In the process of writing the language-puppet library, I learned quite a lot about Haskell and its libraries. The first part of language-puppet that was written was the parser. At that time I did not understand monads, brute-forced the do-notation until it seemed to do what I wanted, and generally made all kind of blunders. The other problem was that I was learning Puppet too, at a time when it was changing a lot and nothing was really documented. This led to unfortunate decisions that I already documented.

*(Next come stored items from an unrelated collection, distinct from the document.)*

Task: estimate the ML-DFT (r2SCAN) result for Al1 Mn2 Sc3 (space group #191).
Answer: electronic DOS at the Fermi energy 0.708 per eV per atom

Task: estimate the ML-DFT (r2SCAN) result for CaMg8Cu4 (space group I4/mmm).
Answer: electronic DOS at the Fermi energy 0.438 per eV per atom

Q: What does ML-DFT (r2SCAN) give for Pt4 Rh1 Zn1 (space group #12)?
A: The electronic DOS at the Fermi energy is 1.03 per eV per atom.

Task: estimate the ML-DFT (r2SCAN) result for Os2 Sc2 Y1 (space group #70).
Answer: electronic DOS at the Fermi energy 0.519 per eV per atom

Task: estimate the ML-DFT (r2SCAN) result for Fe3 Mg1 Ru4 (space group #166).
Answer: electronic DOS at the Fermi energy 0.706 per eV per atom

Task: estimate the ML-DFT (r2SCAN) result for Ga4 Mg3 (space group #12).
Answer: electronic DOS at the Fermi energy 0.313 per eV per atom

Task: estimate the ML-DFT (r2SCAN) result for Ba1 Bi6 Co1 O2 (space group #187).
Answer: electronic DOS at the Fermi energy 0.307 per eV per atom

Q: What does ML-DFT (r2SCAN) give for Cu1 Ga2 Pt9 (space group #123)?
A: The electronic DOS at the Fermi energy is 0.90 per eV per atom.

Q: What does ML-DFT (r2SCAN) give for Mg2RuRb (space group P63/mmc)?
A: The electronic DOS at the Fermi energy is 0.615 per eV per atom.

Task: estimate the ML-DFT (r2SCAN) result for In1 Ir1 Li2 (space group #216).
Answer: electronic DOS at the Fermi energy 0.312 per eV per atom

Task: estimate the ML-DFT (r2SCAN) result for In1 Sb1 V2 (space group #40).
Answer: electronic DOS at the Fermi energy 0.422 per eV per atom

Q: What does ML-DFT (r2SCAN) give for Np2Cr3Ir (space group P63/mmc)?
A: The electronic DOS at the Fermi energy is 0.88 per eV per atom.

Task: estimate the ML-DFT (r2SCAN) result for HfNb3Sn2N2 (space group P3m1).
Answer: electronic DOS at the Fermi energy 0.458 per eV per atom

Q: What does ML-DFT (r2SCAN) give for Ca1 Mg6 Zn2 (space group #39)?
A: The electronic DOS at the Fermi energy is 0.424 per eV per atom.

Q: What does ML-DFT (r2SCAN) give for ordered TiAl<sub>2.5</sub>Ga<sub>1.5</sub>Cr<sub>2</sub>Ag<sub>3</sub> (space group #47)?
A: The electronic DOS at the Fermi energy is 0.359 per eV per atom.

Q: What does ML-DFT (r2SCAN) give for Sc2RhMg3 (space group R-3m)?
A: The electronic DOS at the Fermi energy is 0.75 per eV per atom.

Q: What does ML-DFT (r2SCAN) give for Ca1 La1 Pt1 Si2 (space group #12)?
A: The electronic DOS at the Fermi energy is 0.464 per eV per atom.

Task: estimate the ML-DFT (r2SCAN) result for Ca8TiN4 (space group I4/m).
Answer: electronic DOS at the Fermi energy 0.298 per eV per atom

Task: estimate the ML-DFT (r2SCAN) result for Ga2 Ni1 Sc4 Zn1 (space group #166).
Answer: electronic DOS at the Fermi energy 0.479 per eV per atom

Q: What does ML-DFT (r2SCAN) give for Ti2Zn3Ir (space group R-3m)?
A: The electronic DOS at the Fermi energy is 0.642 per eV per atom.

Q: What does ML-DFT (r2SCAN) give for Ni1 Pd1 Pt1 Zn1 (space group #216)?
A: The electronic DOS at the Fermi energy is 0.72 per eV per atom.

Task: estimate the ML-DFT (r2SCAN) result for BaSb2 (space group Imma).
Answer: electronic DOS at the Fermi energy 0.180 per eV per atom

Task: estimate the ML-DFT (r2SCAN) result for Ga3 Ni1 Sr3 (space group #12).
Answer: electronic DOS at the Fermi energy 0.634 per eV per atom

Task: estimate the ML-DFT (r2SCAN) result for Ca11Ag9Zn4 (space group Cmmm).
Answer: electronic DOS at the Fermi energy 0.611 per eV per atom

Machine-learning estimates for known or invented materials (not calculations):

ML-r2SCAN+rVV10 gives Li4PbSi2Se6 [C2] (remark: without LO-TO splitting) a highest zone-center phonon of 517 cm⁻¹.
ML-r2SCAN predicts that Li2SrO2 [P-3m1, No. 164] (remark: without LO-TO splitting) has a highest zone-center phonon of 553 cm⁻¹.
ML-HSE06 gives PaSbO5 [C2/c, No. 15] (remark: without LO-TO splitting) a highest zone-center phonon of 852 cm⁻¹.
ML-r2SCAN predicts that C12H8CaN2O6 [P2_1/c, No. 14] (remark: without LO-TO splitting) has a highest zone-center phonon of 3436 cm⁻¹.
ML-r2SCAN+U gives Ra7Ti4O12 [P21/c] (remark: without LO-TO splitting) a highest zone-center phonon of 724 cm⁻¹.
ML-r2SCAN+rVV10 gives Na2AgPS4 [I-42m] (remark: without LO-TO splitting) a highest zone-center phonon of 523 cm⁻¹.
ML-r2SCAN gives Na2PdO2 [Immm, No. 71] (remark: without LO-TO splitting) a highest zone-center phonon of 538 cm⁻¹.
ML-r2SCAN gives Y5Pt2Pd12 [P4_2/nmc, No. 137] (remark: without LO-TO splitting) a highest zone-center phonon of 214 cm⁻¹.
ML-HSE06 predicts that GdScSe3 [Pnma] (remark: without LO-TO splitting) has a highest zone-center phonon of 278 cm⁻¹.
ML-r2SCAN+U predicts that MnP-type cobalt monophosphide (remark: without LO-TO splitting) has a highest zone-center phonon of 449 cm⁻¹.
ML-r2SCAN+rVV10 predicts that NbTlHg4BiS6 [Cmcm, No. 63] (remark: without LO-TO splitting) has a highest zone-center phonon of 376 cm⁻¹.
ML-r2SCAN+U predicts that Ga2MnNbO6 [P2_1/c, No. 14] (remark: without LO-TO splitting) has a highest zone-center phonon of 785 cm⁻¹.
ML-r2SCAN predicts that Nb8P3N3 [Cmmm, No. 65] (remark: without LO-TO splitting) has a highest zone-center phonon of 608 cm⁻¹.
ML-r2SCAN+U predicts that BaRaV4Ni4O16 [Pca21] (remark: without LO-TO splitting) has a highest zone-center phonon of 942 cm⁻¹.
ML-r2SCAN predicts that TiSiSe4 [Cmmm, No. 65] (remark: without LO-TO splitting) has a highest zone-center phonon of 399 cm⁻¹.
ML-r2SCAN+U predicts that Ta2MnFe3Sb6O24 [Pmn2_1, No. 31] (remark: without LO-TO splitting) has a highest zone-center phonon of 829 cm⁻¹.
ML-r2SCAN+U gives Ca3VO4(AsO4) [C2/m, No. 12] (remark: without LO-TO splitting) a highest zone-center phonon of 948 cm⁻¹.
ML-r2SCANh predicts that Sr5Nb4O15 [P-3m1, No. 164] (remark: without LO-TO splitting) has a highest zone-center phonon of 884 cm⁻¹.
ML-r2SCAN gives Ta2HgC [P63mc] (remark: without LO-TO splitting) a highest zone-center phonon of 691 cm⁻¹.
ML-r2SCAN+U predicts that Ba2ZrVO6 [P-1, No. 2] (remark: without LO-TO splitting) has a highest zone-center phonon of 791 cm⁻¹.
ML-PBEsol+U predicts that Ca3Fe2O6 [I4/mmm, No. 139] (remark: without LO-TO splitting) has a highest zone-center phonon of 695 cm⁻¹.
ML-r2SCAN+rVV10 predicts that Ba2MnBiP [C2/m, No. 12] (remark: without LO-TO splitting) has a highest zone-center phonon of 352 cm⁻¹.
ML-r2SCAN gives HfTi2O6 [Cm, No. 8] (remark: without LO-TO splitting) a highest zone-center phonon of 829 cm⁻¹.
ML-r2SCAN+U predicts that KPuO4 [C2/c] (remark: without LO-TO splitting) has a highest zone-center phonon of 826 cm⁻¹.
# ML estimates for possibly hypothetical materials (not calculations)

Sc2Ti2O5Se2 (I4/mmm), neutral Sc vacancy, Sc-rich
functional: ML-r2SCAN meta-GGA
formation energy: 8.5 eV

Ca₅Sm₈Mn₄O₂₁ (No. 87)
functional: ML-r²SCAN+U
remark: without LO-TO splitting
highest zone-center phonon: 584 cm⁻¹

CsMo₆Cl₁₃ (No. 2), (011̄) facet, from the bulk band edges
functional: ML-r²SCAN+U+rVV10
ionization energy: 6.5 eV

MgSSnO₄ (No. 74)
functional: ML-r2SCAN meta-GGA
static dielectric constant: 19

Ca₃Y₉In₂Cu₄ (No. 166), neutral In vacancy, In-rich limit
functional: ML-r2SCAN meta-GGA
formation energy: 2.7 eV

ordered Sb₂Se₂.₆₂₅S₀.₃₇₅ (No. 2), In on the Sb site
functional: an ML model of the study of a defect (r²SCAN+rVV10, against HSE06's band edges, with one trapped carrier's self-interaction removed)
remark: further charges may be stable
defect's formation energy in mid-gap, under the growth that favours it: 0.4 eV

Al₃H₄F₅ (No. 15)
functional: ML-r2SCAN meta-GGA
hole mass: 2.0 m_e

Y₄Ga₃ (No. 166)
functional: ML-vdW-DF-cx
formation energy: -0.5 eV per atom

Zn (0001)/single-layer HfSe₂ contact
functional: ML-r²SCAN+rVV10
unrelaxed work of separation: 0.5 J/m²

ZnIn₂GeN₄ (No. 121), (102) facet
functional: ML-r2SCAN meta-GGA
ionization energy: 5.3 eV

HfIn₃As₂P₂ (No. 156)
functional: ML-r2SCAN meta-GGA
formation energy: -0.5 eV per atom

AuSbO₄ (No. 15), N on the O site
functional: ML-HSE06 hybrid DFT
remark: further charges may be stable
transition level above valence band (+1/0): 0.6 eV

Sr₂MgO₂(SO₄) (No. 67)
functional: ML-HSE06 hybrid DFT
estimated band gap: 5.3 eV

amorphous S20Al26Te11Se43
functional: ML-r²SCAN+rVV10
remark: a learned potential made the glass
formation energy: -0.6 eV/atom

Al0.4375Ga0.5625N/In0.25Al0.625Ga0.125N on GaN(0001)
functional: ML-HSE06 + SOC
remark: this method failed a lab check
electron barrier from the first layer into the second: -0.5 eV

GdSc₇Al₁₄Zn₈Rh₂ (No. 115), (001) facet
functional: ML-r2SCAN meta-GGA
surface energy: 1.3 J/m²

La4In5Ga5Rh2 (I4/mmm)
functional: ML-r2SCAN meta-GGA
shear modulus: 40 GPa

amorphous Y₂₉.₈Mg₁₂.₈O₅₇.₄
functional: ML-HSE06 hybrid DFT
remark: a learned potential made the glass
estimated gap with tail states: 4.7 eV

amorphous Nb52Ta48 oxide
functional: ML-r²SCAN+rVV10
remark: a learned potential made the glass
density: 5.6 g/cm³

ScCuB (Cmcm)
functional: ML-DFT (PBEsol)
phonon-limited resistivity at 300 K: 18 μΩ cm

InTi/ZrO₂ interface, with 2 O/nm² at the interface
functional: ML-r2SCAN meta-GGA
remark: a learned potential made the glass
unrelaxed work of separation: 3.0 J/m²

I41/amd Mo2N(101) on I-42d SiO2(110)
functional: ML-r²SCAN+rVV10 with HSE06 band edges
remark: this method failed a lab check
electron barrier: 3.0 eV

CrNbO₄ (No. 34)
functional: ML-r²SCAN+U
shear modulus: 98 GPa

amorphous GeAs (atomic ratio Ge:As = 45:55)
functional: an ML model of a learned potential
density: 4.8 g/cm³

Sr3Mg2Cu30O40 (P2/c)
functional: ML-r²SCAN+U
bulk modulus: 137 GPa

Ti₆Ni₁₀Sn₇Os₃ (No. 99), (110) facet
functional: ML-r2SCAN meta-GGA
work function: 4.5 eV

Pt (111) on a ZrN (001) substrate
functional: ML-r²SCAN+rVV10
remark: this method failed a lab check
work of separation: 3.9 J/m²

PdAuGa3 (Immm)
functional: ML-r2SCAN meta-GGA
shear modulus: 26 GPa

AgSb₅O₁₃ (No. 63)
functional: ML-r2SCAN meta-GGA
bulk modulus: 135 GPa

amorphous Ta₂₀.₆Nb₅.₆Al₃.₂O₇₀.₅
functional: ML-r2SCAN meta-GGA
remark: a learned potential made the glass
static dielectric constant: 18

Cr (110) on a Mg-terminated KMgF₃ (001) substrate
functional: ML-r²SCAN+rVV10 with HSE06 band edges
electron barrier: 3.9 eV

RbHf₂SbS₆ (No. 162)
functional: ML-r²SCAN+rVV10
bulk modulus: 29 GPa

I dediced to rewrite everything from scratch, by directly implementing all I could find in the reference. I started a new parser during the weekend, encoding as many verifications as possible in it, and then tried it on real manifests. Boy, was I naïve ! It did not work at all. The specification is good for learning the language or dissipating some common misconceptions, but is of moderate use for my purpose. I relaxed most of the checks and it seems to work now.

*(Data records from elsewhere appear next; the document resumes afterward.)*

Estimates, from a fitted model

For each compound: ML-estimated fundamental band gap [eV]; ML-estimated Debye temperature [K]; ML-estimated dielectric constant; ML-estimated heat of formation [eV/atom]; ML-estimated bulk modulus [gigapascals]
KCdPO₄: 5.0, 352, 8.3, -2.32, 56
GeO [P63/mmc]: 2.2, 357, 13.2, -1.40, 32.9
Ag0.85Cu0.15YSnS4: 1.5, 248, 14.0, -1.11, 64
KNb₃(GeS₆)₂: 1.8, 244, 15.6, -0.85, 26.6
NaHfAsS₄: 2.2, 219, 16.5, -1.12, 27.1
Ba₃Li₂(GeS₄)₂: 3.3, 262, 11.3, -1.59, 38.6
Li₂ZnSi₀.₉₅Ge₀.₀₅O₄: 6.0, 590, 6.8, -2.60, 94
RbCeCdSe₃ [Cmcm, No. 63]: 2.3, 169, 10.2, -1.59, 25.8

Properties predicted by machine learning for known or invented materials (not calculations).

Calculations on Ag6Al2Sn (Cm) with ML-DFT-r2SCAN yield an estimated VBM–CBM gap of 0.00 eV.

With ML-DFT-r2SCAN, we obtain for Ce3TiO7 (Cmcm) an estimated VBM–CBM gap of 0.00 eV.

With ML-DFT-r2SCAN, we obtain for TiRu5Ga4 (P4/mmm) an estimated VBM–CBM gap of 0.00 eV.

With ML-DFT-r2SCAN, we obtain for LaNi2GeGa (I4mm) an estimated VBM–CBM gap of 0.00 eV.

Calculations on double perovskite BiLaSr2O6 with ML-DFT-r2SCAN yield an estimated VBM–CBM gap of 2.63 eV.

With ML-DFT-r2SCAN, we obtain for ZnCu2Sc3 (P-3m1) an estimated VBM–CBM gap of 0.00 eV.

Calculations on Ga4ZnBe3P4Te4 (P1) with ML-DFT-r2SCAN yield an estimated VBM–CBM gap of 1.76 eV.

With ML-r²SCAN+U, we obtain for Fe7CoTe4O16 (Pc) an estimated VBM–CBM gap of 1.65 eV.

Estimates, from a fitted model

For each compound: ML-estimated static relative permittivity; ML-estimated nanoindentation hardness [HV]; ML-estimated thermal conductivity κ [W/m·K]; ML-estimated energy gap [eV]
R-3m Sr3EuP3O12 10 695 3.07 3.0
Pm-3m Ba0.96Ca0.04ZrO3 50 900 5.9 4.9
AgEuPdO4 14 531 2.44 1.3
Ca4ScIn3O10 16 712 2.47 4.3
GaScO3 15 1200 11.5 4.9
Al3GeSe10Sm3 15 360 0.65 1.9
Yb6Cr2FeSe13 17 300 1.08 0.9
R3c NaPrTi2O6 100 800 2.14 3.4
LiAl(WO4)2 14 800 2.80 4.1
LaYb3S6 17 290 1.20 1.8
Al8GeC2O10 7.3 1300 9.0 4.8
calcium selenite (CaSeO3) 9 320 2.17 4.9
IrSe1.9S0.1 19 505 4.57 0.8
P212121 CsTaO2(TeO3) 26 420 1.13 3.8
I4/mmm Sr3In2Cl2O5 16 350 2.55 3.7
KRbP2O6 5.9 210 1.37 7.2
I41/a LiMoWBiO8 26 400 1.56 3.1
phosphorus trifluoride (PF3) 5.1 100 1.72 7.7
CsLi2AsO4 7.3 270 1.70 5.5
Ca4MgSc2PbO7 19 769 10.5 3.0
PbSiTeO6 20 642 3.60 4.0
Ge0.3Sn0.7O2 13 1300 36.7 3.9
Hf2MnO5 14 800 4.61 4.0
Ba4FeCo4Si4O18 10 678 2.33 3.0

On the technical side, I am now using the parsers package, which has a very nice interface. I considered using trifecta as the underlying parser. Its error messages are gorgeous, but it turns out it is not trivial to get my own lexeme system in place with it. I went with parsec, and, instead of using the parsec-parsers package, wrote my own instances (to be honest I copy-pasted those of the package and added a non-default definition for token). Edward Kmett was nice enough to give me pointers on how to do this with trifecta, but this did look quite clumsy. He hinted that he might work on a monad-transformer approach to this problem, so I am just waiting for this to happen. The nice thing about the parsers approach is that switching now is trivial.
As can be seen on the previous screenshot, I am using a nice pretty printing library that let me (ab)use color.
Another huge difference is that I now use strict type whenever possible. The previous version seemed to be able to support an arbitrary number of worker threads with 300mb of storage for my catalogs, whereas the Puppet version could go up to 800mb for a single thread. I would like to at least halve this figure for the next version.
The next step is to write the new daemon infrastructure. I already have a generic file-cache module that let you cache things related to files. When a file is modified, the cached value is automagically invalidated (using inotify). I hope this will work well in practice and will not be blocking all the other threads.